Compared to my prelim, I put Frank Viola on and pushed Kevin McReynolds just off somewhat in deference to other systems, and because I thought my ballot was a little light on pitchers and heavy on corner outfielders otherwise.
   18. DL from MN Posted: December 04, 2013 at 11:48 AM (#4610377)
No ballots yet from Moeball, bjhanke or OCF. Moeball posted a prelim.
   19. DL from MN Posted: December 04, 2013 at 04:25 PM (#4610695)
Will keep balloting open for Moeball to post his ballot. If anyone knows him a friendly e-mail would be helpful.
   20. DL from MN Posted: December 05, 2013 at 12:15 PM (#4611115)
bjhanke & OCF - if you would like to post a ballot go ahead. I'm hoping Moeball notices the thread remaining open.
   21. bjhanke Posted: December 05, 2013 at 05:06 PM (#4611317)
DL - Somehow, I remembered doing a 1988 ballot, but I have no records of it, and neither do you. I can and will get one done tonight (Thursday night and I have nothing else on the agenda) if you will keep the ballot open for that long. Sorry. - Brock
   22. bjhanke Posted: December 05, 2013 at 06:25 PM (#4611413)
DL - I had done most of the work for 1988, and so I can list right now my list of 13. I’m not including comments, because I’m getting sleepy (I sleep during the day). The main comment I should mention is that I gave Orel Hershiser some postseason credit, and Kirk Gibson a little bit. This moved Orel up on the ballot, but Kirk was separated from everyone else by a larger margin than the extra credit I was willing to give. Thanks, - Brock Hanke

1. Wade Boggs
2. Jose Canseco
3. Kirby Puckett
4. Will Clark
5. Mike Greenwell
6. Kirk Gibson
7. Andy Van Slyke
8. Brett Butler
9. Barry Larkin
10. Rickey Henderson
11. Orel Hershiser
12. Mark Gubiza
13. Darryl Strawberry
   23. OCF Posted: December 05, 2013 at 08:39 PM (#4611531)
I worked up the pitchers, but I never did establish any sense of what I thought about Gibson vs. Canseco vs. Boggs, and so on, and I'm slammed for the next week. I'll have to pass on this one.
   24. rudygamble Posted: December 06, 2013 at 01:00 PM (#4612044)
Have some time on my hands with the fantasy baseball offseason so thought I'd submit a ballot. I'm a big proponent on bRef WAR with some slight adjustments due to known shortcomings (catcher defense). Open to re-ordering players within about 0.5 WAR - especially if driven by defensive value.

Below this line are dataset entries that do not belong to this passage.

DFT results

The (001) face of Lu2Te4O11 (C2/c) was studied in DFT (r2SCAN), where its semilocal electron affinity χ = E_vac − EC equals 1.75 eV and its IE (semilocal DFT) equals 5.62 eV.
Within r2SCAN, against HSE06's band edges, an interstitial selenium atom in Al2YN3 (Cmc2_1) is found to have a donor energy level below the bottom of the conduction band of 2.28 eV, an acceptor ionization energy ΔEA from the valence band edge of 3.17 eV and a deepest defect level measured from the nearest band edge of 1.11 eV.
Within hybrid DFT (HSE06), Cd5ZnO6 (C2/m) is found to have a theoretical smallest direct band-gap energy Eg,dir of 1.07 eV.
The (10-14) face of MgSnB2O6 (R-3) was studied in r2SCAN+rVV10, where its ionization potential (IP) equals 7.16 eV.
Measurements on SnCa2S4 (Pnma) find a density of 2.9256 g/cm³ (orthorhombic, calculated from X-ray cell). Within DFT (r2SCAN), SnCa2S4 (Pnma) is found to have a D_calc of 2.89 g/cc, an energy above the convex hull of competing phases of 1 meV per atom and an atomisation energy per atom of 4.36 eV per atom.
Within hybrid DFT (HSE06), ZnCdSi2P4 (I-4) is found to have a theoretical smallest direct band-gap energy Eg,dir of 2.13 eV and a theoretical E_gap with SO coupling of 2.12 eV.
schreibersite (NiFe2P) was studied in DFT (r2SCAN), where its theoretical Eg equals 0.00 eV.
GaLi5Ge2O8 (P2_1) (elements: metals) was studied in DFT (r2SCAN), where its minimum swap energy ΔE_swap over pairs of unlike atoms equals -0.96 eV.
TiZn16Ge8Si7N32 (P1) was studied in r2SCANh, where its theoretical E_gap with SO coupling equals 4.04 eV, its D_calc equals 5.55 g/cc and its energy above the convex hull of competing phases equals 9 meV per atom.
stillwellite-type strontium borophosphate was studied in DFT (r2SCAN), where its heat of formation equals -2.90 eV per atom.
Within DD-RSH-CAM with spin-orbit coupling, inverse spinel Zn2SnO4 (Imma) is found to have a theoretical Eg of 4.31 eV.
In the lab, ZnP2 (P43212) shows a smallest direct gap of 2.46 eV (at an unstated temperature). red zinc diphosphide was studied in hybrid DFT (HSE06), where its theoretical smallest direct band-gap energy Eg,dir equals 2.26 eV.
The (0001) face of Ni6MoHf (P-6m2) (NM calculation) was studied in DFT (r2SCAN), where its surface formation energy equals 2.27 J/m^2.
The (100) face of BiZnPt (F-43m) was studied in DFT (r2SCAN), where its surface formation energy equals 0.82 J/m^2.
Within DFT (r2SCAN), the (20-21) face of CrNbSi (P-62m) is found to have a surface formation energy of 2.29 J/m^2.
Within DFT (r2SCAN), TiP4O12 (Pbcn) (no spin) is found to have a heat of formation of -2.43 eV per atom.
Within hybrid DFT (HSE06), V3Mn2O8 (C2/m) is found to have a theoretical Eg of 1.97 eV.
InO (I4/mmm) was studied in DFT (r2SCAN), where its volume equals 18.2 Å³/atom.
When Ga2Y (P6/mmm) is measured, the formation enthalpy is -204.3 kJ/mol (powder, high-temperature direct synthesis calorimetry). Within DFT (r2SCAN), Ga2Y (P6/mmm) is found to have a heat of formation of -0.77 eV per atom.
Within DFT (r2SCAN), pyrite-type platinum diphosphide (Pa-3) is found to have a net magnetization of 0.00 μB/atom.
Within r2SCAN for the defects, against the other code's G0W0 band edges, ThTi2O6 (C2/m) is found to have a p-type doping limit above the G0W0 VBM of 2.00 eV and an E_CBM(G0W0) − EF at the n-type doping limit of -0.07 eV.
Within hybrid DFT (HSE06), CsHgNO3Br2 (P6_3/mmc) is found to have a theoretical smallest direct band-gap energy Eg,dir of 4.35 eV.
Sc5SiTe5 (Cm) was studied in DFT (r2SCAN), where its D_calc equals 5.06 g/cc, its energy above the convex hull of competing phases equals 40 meV per atom, its atomisation energy per atom equals 4.58 eV per atom and its electronic density of states at the Fermi level N(EF) equals 0.26 per eV per atom.
Within the study of adsorption in HSE06+D4 (starting from r2SCAN's structures), the (11-21) face of NiWP (P-62m) is found to have an E_ads(O) from HSE06+D4 of -1.43 eV.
Compound; Symmetry; Case; Theory; Remark; Volume per atom [Å³ per atom]; measured
CuAlGe2O6; R3; at 8 GPa; rigid-ion Morse (force field); -; 8.6; -
Pb₄Sb₂O; I4/mmm; -; DFT (PBEsol); -; 27.6; -
Al₇Ag; Cmmm; -; HSE06 hybrid DFT; -; 16.5; -
Zn₂STe; P3m1; +1% uniaxial deformation along [11-20]; DFT (PBEsol); -; 23.5; -
MgBaGe; Pnma; -; GAM; doubtful: it relaxed to a cell whose proportions differ from the given one's by over 8%; 29.8; MgBaGe (P4/nmm): volume 28.42 Å³/atom (diffraction)
AlCoRu; Cmcm; (001)-plane biaxial strain: -0.8%; HSE12; -; 13.1; -
Zn₂AuCaSi; I4mm; -1.2% uniaxial deformation along [100]; r2SCAN meta-GGA; -; 18.5; -
In₃As₂; R-3m; -; HSE12s; -; 24.3; -
Zn₂CdMg₃Se₆; P3m1; -; r2SCAN meta-GGA; -; 25.5; -
GaAl₄As₅; Imm2; -; PET-OMat-S (machine-learned potential); -; 23.6; -
GaSc; P2₁/m; -; HSE06 hybrid DFT; -; 20.1; GaSc (Cmcm): volume 19.98 Å³/atom (diffraction)
indium mononitride; F-43m; (001)-plane biaxial strain: +1.2%; GFN1-xTB (tight binding); -; 17.6; unstrained InN (P63mc): volume 15.39 Å³/atom (diffraction)
B2 GaCo; Pm-3m; -; r2SCAN meta-GGA; -; 11.5; volume 11.98 Å³/atom (diffraction)
BaAs; C2/m; -; SG4; -; 31.8; -
calcium fluorotitanate; Fm-3m; -; HSE06 hybrid DFT; -; 17.6; CaTiF6 (R-3m): volume 16.99 Å³/atom (diffraction)
Ag₆SbAsO₈; P23; -; HSE06 hybrid DFT; -; 15.4; -
NiCu2Sn; Amm2; -; SOGGA; -; 13.1; NiCu2Sn (Fm-3m): volume 13.26 Å³/atom (diffraction)
TeSe₂; R-3m; -; rev-vdW-DF2; -; 28.1; -
alpha-PtTi; -; -; MEAM (force field); -; 15.8; PtTi (Pm-3m): volume 16.26 Å³/atom (diffraction)
In₆AgPt; P-6m2; -; HSE06 hybrid DFT; -; 23.6; -
InNb₂Hf₂; I4/mmm; -; DFT (PBEsol); -; 19.7; -
V₂Zr₄C₃; P31m; -; DFT (PBEsol); -; 14.6; -
SnHf₂; I4/mmm; -; MACE-MPA-0 (machine-learned potential); -; 21.6; -
arsenic; P-3m1; -; DFT-LDA; doubtful: it relaxed to a cell whose proportions differ from the given one's by over 8%; 22.5; As (R-3m): volume 21.30 Å³/atom (4 K, diffraction)
AlTiIrNb; F-43m; -; MS2; not the ground state; 15.7; -
Sn₃Pb₃S₄Se₂; P3m1; -; DFT-LDA; -; 24.6; -
SbAsS₂F₂; Pmn2₁; -; r2SCAN+rVV10; -; 17.5; -
KRbTeSe; P3m1; -; r2SCAN+D3(BJ)-ATM; -; 40.1; -
Al₃PtPd₂; P4/mmm; -; PET-OMat-S (machine-learned potential); -; 14.6; -
Sc₂PSe; P4/mmm; -; rev-vdW-DF2; -; 19.2; -
ZrSiC₂; P6₃mc; -; DFT (PBEsol); -; 13.2; -
GaIr₃YGd; R3m; at 4 gigapascals; r2SCAN meta-GGA; -; 17.5; -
First-principles data

| Crystal | Symmetry | Functional | Remark | Formation energy per atom [eV/atom] |
|---|---|---|---|---|
| BiZnSbO | P4/nmm | LAK | doubtful: it includes the strain energy of another functional's geometry | -0.46 |
| Ca2Hf2Ni11Pd | I4/mmm | DFT (LDA) | doubtful: it includes the strain energy of another functional's geometry | -0.18 |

[HSE] rhombohedral hafnium nitride (Hf3N) [R-3c, #167], (11-20) face, film thickness 11.0 Å (remark: doubtful: it includes the strain energy of another functional's geometry): surface energy = 2.66 J/m2
[HSE] AlClS, sheet (remark: doubtful): ionization potential = 8.80 eV
[rev-vdW-DF2] intermetallic YPd2Sn, (110) film, approximately 7 Å thick, with Rh on the outermost Pd sites: density of states within about 0.2 eV of the Fermi level = 0.719 states/eV per atom
[SOGGA] trigonal AsB3N2 [P3m1, #156], neutral As vacancy (VAs) (site 1 of 2), 48-atom host supercell: density of states within about 0.4 eV of the Fermi level = 0.090 states/eV per atom
[HISS] MgTi2Pd4Zn [R-3m], neutral Pd vacancy (8-fold site), 32-atom cell: density of states within about 0.4 eV of the Fermi level = 0.556 states/eV per atom
[TPSS] rhombohedral Se2Te [R-3m, #166], sheet, 1-layer: electron affinity = 5.05 eV
[r²SCAN] tetragonal intermetallic Mg3HfPd4 [P4/mmm, #123]: formation energy = -0.72 eV/atom
[r2SCAN+rVV10] cubic intermetallic TiNiCuAl [F-43m, #216], (110) face, film thickness 6.2 Å: density of states within about 0.2 eV of the Fermi level = 0.731 states/eV per atom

DFT results

When Cs6B2S5O in Pm is calculated with DFT-PBEsol, the ⟨ε_∞⟩ is 2.491 and the directionally averaged long-wavelength refractive index is 1.578. When MgSr5Se6 in C2/m is calculated with DFT-r2SCAN, the ⟨ε_∞⟩ is 4.911 and the directionally averaged long-wavelength refractive index is 2.216. We ran SOGGA11 on Al2Ag2SSe3 in C2 and found that its ⟨ε_∞⟩ is 6.250 and its directionally averaged long-wavelength refractive index is 2.500. We ran DFT-r2SCAN on Al2Zn3Se6 in R3 and found that its ⟨ε_∞⟩ is 5.790, its directionally averaged long-wavelength refractive index is 2.406 and its refractive index difference n_e − n_o is 0.029. We ran DFT-PBEsol on PbSnSr3Li4N6 in Cm (remark: doubtful) and found that its ⟨ε_∞⟩ is 6.695 and its directionally averaged long-wavelength refractive index is 2.587. When InBiSb2O6 in Pc is calculated with DFT-r2SCAN, the ⟨ε_∞⟩ is 4.490 and the directionally averaged long-wavelength refractive index is 2.119. We ran PBEsol+U on Zn2PBr in I-42d and found that its ⟨ε_∞⟩ is 6.373, its directionally averaged long-wavelength refractive index is 2.525 and its refractive index difference n_e − n_o is 0.041. We ran r2SCAN+D3(BJ) on Zn2AlSbSO5 in P1 and found that its ⟨ε_∞⟩ is 4.709 and its directionally averaged long-wavelength refractive index is 2.170. We ran DFT-r2SCAN on Ga2GeSe in I-42d (remark: doubtful) and found that its ⟨ε_∞⟩ is 12.27 and its directionally averaged long-wavelength refractive index is 3.503. We ran DFT-PBEsol on Cs2SrSn2Se2S2 in C2/m (remark: doubtful) and found that its ⟨ε_∞⟩ is 6.914 and its directionally averaged long-wavelength refractive index is 2.629. When NbTaBi2O8 in P2 is calculated with AM05, the ⟨ε_∞⟩ is 6.639 and the directionally averaged long-wavelength refractive index is 2.577. We ran DFT-PBEsol on AuLa2LiO2Se2 in P-4m2 (remark: doubtful) and found that its ⟨ε_∞⟩ is 7.900 and its directionally averaged long-wavelength refractive index is 2.811. When LiNa3Cl2I2 in C2 is calculated with DFT-r2SCAN, the ⟨ε_∞⟩ is 2.462 and the directionally averaged long-wavelength refractive index is 1.569. When wolframite-type scandium orthoniobate (+2% uniaxial strain along [001]) is calculated with AK13, the ⟨ε_∞⟩ is 5.050 and the directionally averaged long-wavelength refractive index is 2.247. We ran SOGGA11 on Sr5BaSi2O10 in Fmm2 (-3.6% biaxial strain in the (001) plane, other dimensions held) and found that its ⟨ε_∞⟩ is 3.628 and its directionally averaged long-wavelength refractive index is 1.905. We ran DFT-r2SCAN on tetragonal lithium metaborate and found that its ⟨ε_∞⟩ is 2.812, its directionally averaged long-wavelength refractive index is 1.677 and its refractive index difference n_e − n_o is 0.020. When Sn2Mg2Se3Te in Cm (-2% biaxial strain in the (100) plane) is calculated with DFT-PBEsol (remark: doubtful), the ⟨ε_∞⟩ is 19.19 and the directionally averaged long-wavelength refractive index is 4.381. We ran r2SCAN+D3(BJ) on AlGa2NO7 in Cm and found that its ⟨ε_∞⟩ is 3.173 and its directionally averaged long-wavelength refractive index is 1.781. When HfTi2SiC4 in P3m1 is calculated with DFT-PBEsol (remark: doubtful), the ⟨ε_∞⟩ is 18.21, the average κ_L at 300 K is 25.69 W/m·K, the κ_L perpendicular to c at 300 K is 34.69 W/m·K, the phonon thermal conductivity along the c-axis at 300 K is 7.689 W/m·K, the lattice thermal conductivity (κ_xx + κ_yy + κ_zz)/3 at 300 K with one isotope per element is 26.65 W/m·K and the directionally averaged long-wavelength refractive index is 4.267. When ZnBa2F6 in P-3m1 is calculated with r2SCAN+D4, the ⟨ε_∞⟩ is 2.581, the directionally averaged long-wavelength refractive index is 1.607 and the refractive index difference n_e − n_o is -0.002. When Bi2Sr4O in I4mm is calculated with DFT (LDA) (remark: doubtful), the ⟨ε_∞⟩ is 12.19 and the directionally averaged long-wavelength refractive index is 3.491. When Pb2MgSSe2 in Cmc21 is calculated with DFT-r2SCAN, the ⟨ε_∞⟩ is 10.10 and the directionally averaged long-wavelength refractive index is 3.178. We ran r2SCAN+D3(BJ)-ATM on PdCaBaO4 in P2/m (remark: doubtful) and found that its ⟨ε_∞⟩ is 4.721 and its directionally averaged long-wavelength refractive index is 2.173. We ran DFT-r2SCAN on MgCa5SSe5 in Cm and found that its ⟨ε_∞⟩ is 5.121 and its directionally averaged long-wavelength refractive index is 2.263.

1. Wade Boggs - Tops in bWar. His OBP lead is so massive. .476 when only two other players topped .400 (.416 Greenwell, .412 A. Davis). This value gap is compounded by leading the league in Plate Appearances. He was on base 24% more than ever player except Greenwell. Insane. Add in decent fielding at 3B.

2. Jose Canseco - Led majors in HR/SLG. Top 10 in OBP. 7th in bWar but willing to look past shaky defense (and not impressed by the 40 SBs given the 16 CS and near league average Rbaser).

3. Orel Hershiser - Minor value differences between Gubicza and Viola (with Clemens/Higuera a notch below). Boost for his amazing September (55 IP, 0 ER) and playoffs.

4. Mike Greenwell - 2nd in OBP, 7th in SLG, with a ton of PAs. i don't believe any defensive metrics for Fenway LFers. Total career season - more WAR this year than his 2nd/3rd best seasons combined.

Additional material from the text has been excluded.